Report: Turkey Becoming Major Transit Point for Latin American Cocaine

Published: 01 July 2022

Istanbul View

In recent years, kilos upon kilos of cocaine have been seized making its way in and out of Turkey. (Photo: Pedro Szekely, Flickr, License)

By David Klein

For Latin American cartels looking to peddle their cocaine into European markets, Turkey is poised to be the next major transit point, according to a new analysis by Insight Crime.

“While still secondary players in Europe compared to the Italian and Albanian mafias,Turkish networks have taken the lead in supplying the world’s smaller but developing cocaine markets, pushing South American powder into eastern Europe, the Caucuses and the rich petro-states of the Persian Gulf,” the report said.

According to Insight Crime, there are a number of factors that make Turkey well suited to become a major player in the trade.

One is experience. Turkish organized crime has long been a leader in the heroin trade, pioneering the so-called “Balkan Route” that today shuttles the bounties of Afghanistan’s poppy fields all the way to Europe.

“Since the 1960s, Turkish traffickers have dominated the global heroin trade, establishing both deep corruption webs at home and a criminal tapestry of port contacts, logistics networks and distribution gangs across Europe,” the report said. “By the 1980s, this had consolidated into the so-called “Balkan Route”: a modern multi-branched Silk Road that transported opiates from Afghanistan and Iran, through the Turkish land mass and into Europe via the Balkans.

A second factor is their connections. After the Balkan route coalesced in the 80s, Turkish organized criminals came into contact with their Latin American equivalents, building a flourishing barter economy of heroin for cocaine.

“While the Turks may not have had the long-standing local connections enjoyed by the Italian mafias, their superb maritime transport infrastructure meant they did not need to outsource smuggling and could ship their own cocaine to Europe,” the report explained.

A third was growing demand for the drug in neighboring regions.

“Closer to home, by the mid-2010s, the modest cocaine market was growing in the Middle East, with seizures noticeably increasing in nearby Syria, Lebanon and Israel, and doubling across the region in 2016,” said the report.

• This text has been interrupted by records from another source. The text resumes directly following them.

ML estimates for possibly hypothetical materials (not simulated directly).

CaTi4Cu5 (No. 194) was studied in ML-r2SCAN meta-GGA, where its formation enthalpy equals -0.04 eV per atom. Within ML-r2SCAN meta-GGA, Mg3RhSn2 (No. 71) is found to have a bulk modulus of 64 GPa. Zn2MnSe3 (No. 15) was studied in ML-HSE06 hybrid DFT, where its electronic contribution to the dielectric constant equals 6.38. Within ML-r2SCAN+rVV10, C13H18IClO3 (P21) is found to have an effective hole mass of 10.4 m0. Within ML-r2SCAN meta-GGA, a dilute Zr dopant in La (No. 194) is found to have an E_sol relative to the pure solute element of 0.65 eV. A vanadium-on-niobium antisite defect in Wadsley–Roth Nb9VO25 (under the most favorable growth conditions for the defect) was studied in ML-r2SCAN with HSE06 band edges (remark: further charges may be stable), where its midgap formation energy equals 0.15 eV. Within ML-r2SCAN with HSE06 band edges, the IrSn2/AlGaSb2(110) interface (remark: this method failed a lab check) is found to have an E_c − E_F at the interface of 0.48 eV. Ce(111) bonded to Si-terminated W5Si3(110) was studied in ML-r2SCAN+rVV10 (remark: this method failed a lab check), where its interface separation energy equals 3.21 J/m2. A neutral Te vacancy in TlSbTe2 (P-1) (Te-rich) was studied in ML-r2SCAN+rVV10, where its formation energy equals 1.31 eV. Within ML-r2SCAN meta-GGA, amorphous Hf47W31Mo22 oxide (remark: a learned potential made the glass) is found to have a low-frequency dielectric constant of 12.6. Mo3Si on β-Ga2O3(100) was studied in ML-r2SCAN meta-GGA, where its interfacial energy γ equals 1.31 J/m2. Mg2VO5 (No. 62) was studied in ML-HSE06 hybrid DFT, where its estimated band-gap energy equals 3.33 eV.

{"compound": "amorphous S60La40 oxide", "method": "ML-DFT (r2SCAN)", "remark": "a learned potential made the glass", "per-atom formation energy [eV atom⁻¹]": -2.74}
{"compound": "amorphous Ga16Si5S66Se13", "method": "ML-r²SCAN+D3", "remark": "a learned potential made the glass", "per-atom formation energy [eV atom⁻¹]": -0.26}
{"compound": "a-GaGeAsTe (atomic ratio Ga:Ge:As:Te = 9:24:50:17)", "method": "ML-r²SCAN+D3", "remark": "a learned potential made the glass", "per-atom formation energy [eV atom⁻¹]": -0.02}
{"compound": "a-Si–Ta–La–O (22.2 at.% Si, 8.7 at.% Ta, 1.3 at.% La and 67.9 at.% O)", "method": "ML-DFT (r2SCAN)", "remark": "a learned potential made the glass", "per-atom formation energy [eV atom⁻¹]": -2.96}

* Al5Ba3Cl5O10Sr2 in C2/m: ML-r2SCAN ε_elec from r2SCAN 2.84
crystal	space group	method	long-wavelength refractive-index anisotropy
BiTa₃Cl₁₂F₁₆	Pnma	ML-r2SCAN+rVV10 shifted to the HSE06 gap	0.201
UAu₂Tl₂Se₄	C2/m	ML-r2SCAN+rVV10 shifted to the HSE06 gap	0.177
PuKO₄	I4₁/a	ML-r2SCAN shifted to the HSE06 gap	0.105
K₇SbS₆O₂₄	R3̄	ML-r2SCAN shifted to the HSE06 gap	0.0057
Ag2Cr2VS6	C2/m	ML-r2SCAN shifted to the HSE06 gap	0.34
Sr3Se4I2	C2/c	ML-r2SCAN+rVV10 shifted to the HSE06 gap	0.263
Al₂CaO₄	C2	ML-r2SCAN shifted to the HSE06 gap	0.0140
NpYK₂Te₄	P2/m	ML-r2SCAN+rVV10 shifted to the HSE06 gap	0.256
EuAgP₄O₁₂	P2₁/c	ML-r2SCAN shifted to the HSE06 gap	0.050
ScFr₂F₅	P4/mmm	ML-r2SCAN shifted to the HSE06 gap	0.0132
ordered CuIn₀.₅Al₀.₅Te₂	P2₁	ML-r2SCAN+rVV10 shifted to the HSE06 gap	0.029
GeS₂	Pnnm	ML-r2SCAN+rVV10 shifted to the HSE06 gap	0.154
ordered Ba₀.₅Sr₁.₅CaO₅	R3̄	ML-r2SCAN shifted to the HSE06 gap	0.061
Mo₃Te₄Se₂	P6̄m2	ML-r2SCAN+rVV10 shifted to the HSE06 gap	0.83
ordered Ba₀.₅Sr₀.₅MgSi₂O₆	Cc	ML-r2SCAN shifted to the HSE06 gap	0.0126
CaAg2ZrF8	Pmmm	ML-r2SCAN shifted to the HSE06 gap	0.0154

Over time, militant groups with strong presences in Turkey, such as the Turkish nationalist “Gray Wolves” and Lebanese Hezbollah, have also found themselves with presences in Latin America, working to make the cocaine trade another funding source for their operations back home.

Since then, kilos upon kilos of cocaine have been seized making its way in and out of Turkey.

“Turkish and foreign law enforcement have seized record quantities of cocaine heading from South America to Turkey, revealing the growing role of the country’s powerful traffickers in the transit of drugs to European and Middle Eastern markets,” Insight found.